Note that he mentions the importance of joining hands with “the elements of the natural world.” In Buddhism, those elements are earth, water, fire, air and space—not just outer space, but the space between things.
The last thing I’ll say about the tradition of Tibetan Buddhism is this: The essential nature of the element of water is considered to be a Buddha—a female Buddha called Mamaki. So water is a sacred element in this system.
How do we hold hands with Mother Earth? What would be different if we talked about our springs not as “resources” or “recreational opportunities” but as Buddhas—as living natural systems? What if we told our stories about springs with reverence? What if we understood water as something that’s alive and sacred with which we exist in relationship, as something that deserves our care? Because for a lot of us, that’s what water is.
Can we hold hands with Mother Earth and with our priceless springs on a spiritual level? And what might change if we elevated our relationship and our stories in that way?
Closing Remarks
One last thing and then I want to close with couple of snippets from literature.
I think those of us who first encountered the springs, as I did in the middle of the 20th century, may be the last people who know what a healthy spring is supposed to look like. And I think it’s important that we document what our springs have meant to us. So I encourage you to share your stories with your children and grandchildren and with as many other people as you can. Tell your stories, share your photos, make art, write music, honor our sacred springs with your creative gifts in whatever ways you choose. Document, document, document!

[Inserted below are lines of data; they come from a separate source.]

Simulation summary

- Al1 As1 Cd1 Se1 (space group R3m, rhombohedral), biaxial ε_∥ = -2%, (0001) plane: DFT-r2SCAN volume per atom 25 Å^3/atom
- ordered HfSiTe0.5Se0.5 (space group P4mm, tetragonal): DFT-HSE06 (remark: doubtful: it includes the strain energy of another functional's geometry) formation energy -0.9 eV/atom
- In1 Sc2 Zr1 (space group Pmmm, orthorhombic): DFT-PBEsol mean carrier speed at the Fermi energy 2.324 10⁵ m/s, isotropic shear modulus μ (Hill approximation) 38.90 GPa, Young's modulus (Voigt–Reuss–Hill average) 99.19 GPa, orientationally averaged unscreened plasma frequency 2.981 eV, orientationally averaged ρλ figure of merit 16.70 10⁻¹⁶ Ω m², polycrystalline Poisson's ratio ν (Hill average) 0.275
- Cd4 Cu1 (space group I4/mmm, tetragonal): PET-OMat-S (machine-learned potential) isotropic shear modulus μ (Hill approximation) 6.56 GPa, Young's modulus (Voigt–Reuss–Hill average) 18.88 GPa, c11 67.68 GPa, c12 49.23 GPa, c13 43.40 GPa, c33 60.59 GPa
- ordered SnS0.25Se0.75 (space group R-3m, rhombohedral), uniaxial strain ∥ [1-100]: -3.6%: vdW-DF-C09 energy relative to the unstrained structure 6.082 meV atom⁻¹, axial stress under uniaxial loading (tensile positive) -1.925 GPa
- Br1 Cl2 K1 (space group P6_3/mmc, hexagonal): HISS theoretical minimum direct band gap 4.341 eV
- wolframite-type ScTaO4: r²SCAN+rVV10 theoretical minimum direct band gap 4.647 eV
- Mg6TeS5 (space group Cm): TASK (remark: doubtful) effective mass of electrons 0.43 m_e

Calculated properties

formula & space group & method & result \\
\hline
CsRbMoO$_{4}$ & P2$_{1}$/m, #11 & r²SCAN shifted to the HSE06 gap & lowest photon energy with direct absorption coefficient α$_{dir}$ ≥ 1 μm⁻¹ 6.17 eV; calculated absorption edge offset above E$_{g}$ 0.05 eV; lowest photon energy with direct absorption coefficient α$_{dir}$ ≥ 10 μm⁻¹ 6.22 eV; α at 589 nm (direct transitions only) 0.00 per μm; maximum theoretical PV efficiency for a 0.5-micrometer-thick absorber (direct absorption only) 0.0 % \\
ordered Rb$_{0.5}$Na$_{0.5}$CaCl$_3$ & R3 & r²SCAN+rVV10 & ⟨V$_{Bader}$⟩(Rb) 28.8 Å³; ⟨V$_{Bader}$⟩(Na) 10.1 Å³; ⟨V$_{Bader}$⟩(Ca) 13.0 Å³; ⟨V$_{Bader}$⟩(Cl) 35.8 Å³ \\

Crystal & Space group & System & Theory & Remark & Result \\
\hline
CHf$_3$N$_3$Zr$_3$ & P1, #1 & neutral Hf on the Zr site (next to 2 C and 4 N), 30-atom simulation cell, with respect to the elemental phases & HSE06 & doubtful: it includes the strain energy of another functional's geometry & ΔE$_f$ 0.2 eV \\
AsSc$_5$Se$_5$ & C2/m, #12 & (100) slab, 11.4 Å thick film & mBEEF & doubtful: it includes the strain energy of another functional's geometry & surface energy per unit area 1.2 J m-2 \\
NiCu$_2$Al$_2$ intermetallic & R3m, #160 & - & HSE06 & - & electronic density of states near the Fermi level (within about 0.4 eV) 0.328 states/eV per atom \\
KRb5Br6 & Cm & - & PBEsol & - & E$_{form}$ -1.8 eV/atom \\
Br$_2$Cl$_4$Cs$_2$Te & I4/mmm, #139 & (100) slab, 11.3 Å thick film & r2SCAN & - & ionization potential (IP) 6.5 eV \\
In3Ga2AlAs6 & Pm & Pb substituting for Al, 1 in 4 & SevenNet-l3i5+D3(BJ) (machine-learned potential) & - & energy of substitution 1.3 eV \\
TiNbSe (titanium niobium selenide) & P4/nmm, #129 & 2D sheet, thickness of 2 layers & r2SCAN+D3(BJ) & - & cleavage energy E$_{cl}$ 0.7 J m-2 \\
Nb$_2$CrFeRu$_2$ intermetallic & C2/m, #12 & - & r2SCAN & doubtful & calculated bandgap 0.0 eV \\
Gd2S3-type O$_3$Sc$_2$ & Pnma, #62 & (100) slab, 11.2 Å thick film & HSE06 & - & ionization potential (IP) 7.6 eV \\
ordered Mg$_{0.75}$Cd$_{0.25}$Se & P-43m, #215 & neutral Se vacancy defect, 32-atom simulation cell, with respect to the elemental phases & SevenNet-l3i5 (machine-learned potential) & - & ΔE$_f$ 3.7 eV \\
Nb5Se4 & I4/m & Co substituting for Nb (12-fold site), 1 in 15 & HSE06 & - & energy of substitution 1.0 eV \\
AlGaHgS$_3$Se & P1, #1 & neutral H in an interstitial position, 35-atom simulation cell, with respect to the elemental phases & WC & doubtful: it includes the strain energy of another functional's geometry & ΔE$_f$ 1.2 eV \\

Here's a poetry snippet from “Life Chant” by Diane di Prima, who was in that cohort of American poets that includes Jack Kerouac and Gary Snyder:
may the wind deal kindly with us
may the fire remember our names
may springs flow, rain fall again
may the land grow green, may it swallow our mistakes
And this is a favorite, from the novelist Charles Frazier:
The spring rose up from its deep source and smelled of wet earth and the stones at the center of the world. Whatever you believe, and whatever God you pray to, a place where clean water rises from the earth is in some way sacred.